Texas Tornado Cake
This dessert is based on a popular dessert served at Duff’s Famous Smorgasbord in Tennessee back in the 1980s and ’90s. It contains such a whirlwind concoction of ingredients that it’s al- most as if a tornado had blown right through the kitchen.
- Prep Time: 15 minutes
- Cook Time: 45 minutes
- Total Time: 1 hour
- Yield: Serves 16 1x
- Category: Bakery
Ingredients
Scale
- Cake
- 2 cups all-purpose flour, plus extra for the pan
- 1 1/2 cups granulated sugar
- 1 (16-ounce) can fruit cocktail with syrup
- 2 large eggs
- 2 teaspoons baking soda
- 1 teaspoon rum extract
- 1 cup chopped pecans
- 1/4 cup packed light brown sugar
- Icing
- 1 cup sweetened shredded coconut
- 8 tablespoons (1 stick) unsalted butter
- 3/4 cup packed light brown sugar
- 1/2 cup heavy cream
- 1 teaspoon coconut extract
Instructions
- Preheat the oven to 325 degrees F. Grease and flour a 9 × 13-inch baking dish.

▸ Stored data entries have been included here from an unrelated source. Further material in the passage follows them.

Calculated properties

Calculations on an isolated sheet of titanium diselenide (TiSe2) with rev-vdW-DF2 yield a heat of formation of -1.07 eV/atom.
With PBE+D3(BJ), we obtain for Al1 B2 In1 Sb4 (space group #115) (superlattice period 1 + 1) a heat of formation of 0.38 eV/atom.
With PBE, we obtain for TaNbPSbS2 (space group Cm) (1 + 1 superlattice) a heat of formation of -0.62 eV/atom.
With LDA, we obtain for NaLaTiSnO6 (space group P4/mmm) (2 + 2 superlattice) (remark: doubtful: it includes the strain energy of another functional's geometry) a heat of formation of -2.83 eV/atom.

DFT results

Task: estimate the r2SCAN result for Mg2In2O5 [Pbam].
Answer: heat of formation -2.26 eV atom⁻¹

Task: estimate the r2SCAN result for Sr4GeS2(211) surface [I4_1/amd].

- For the cake: In a large bowl, stir the flour, sugar, fruit cocktail, eggs, baking soda, and rum extract until combined. Pour into the baking dish. In a small bowl, mix the pecans and brown sugar. Sprinkle over the cake.
- Bake for 40 to 45 minutes or until the cake is golden and a toothpick inserted in the center comes out clean. Transfer the pan to a wire rack.
- For the icing: After the cake is cool, in a small saucepan, combine the coconut, butter, brown sugar, cream, and coconut extract. Bring to a boil over medium heat and cook for 2 minutes, being careful not to let it burn. Spoon the icing over the hot cake. Let the cake cool before slicing and serve.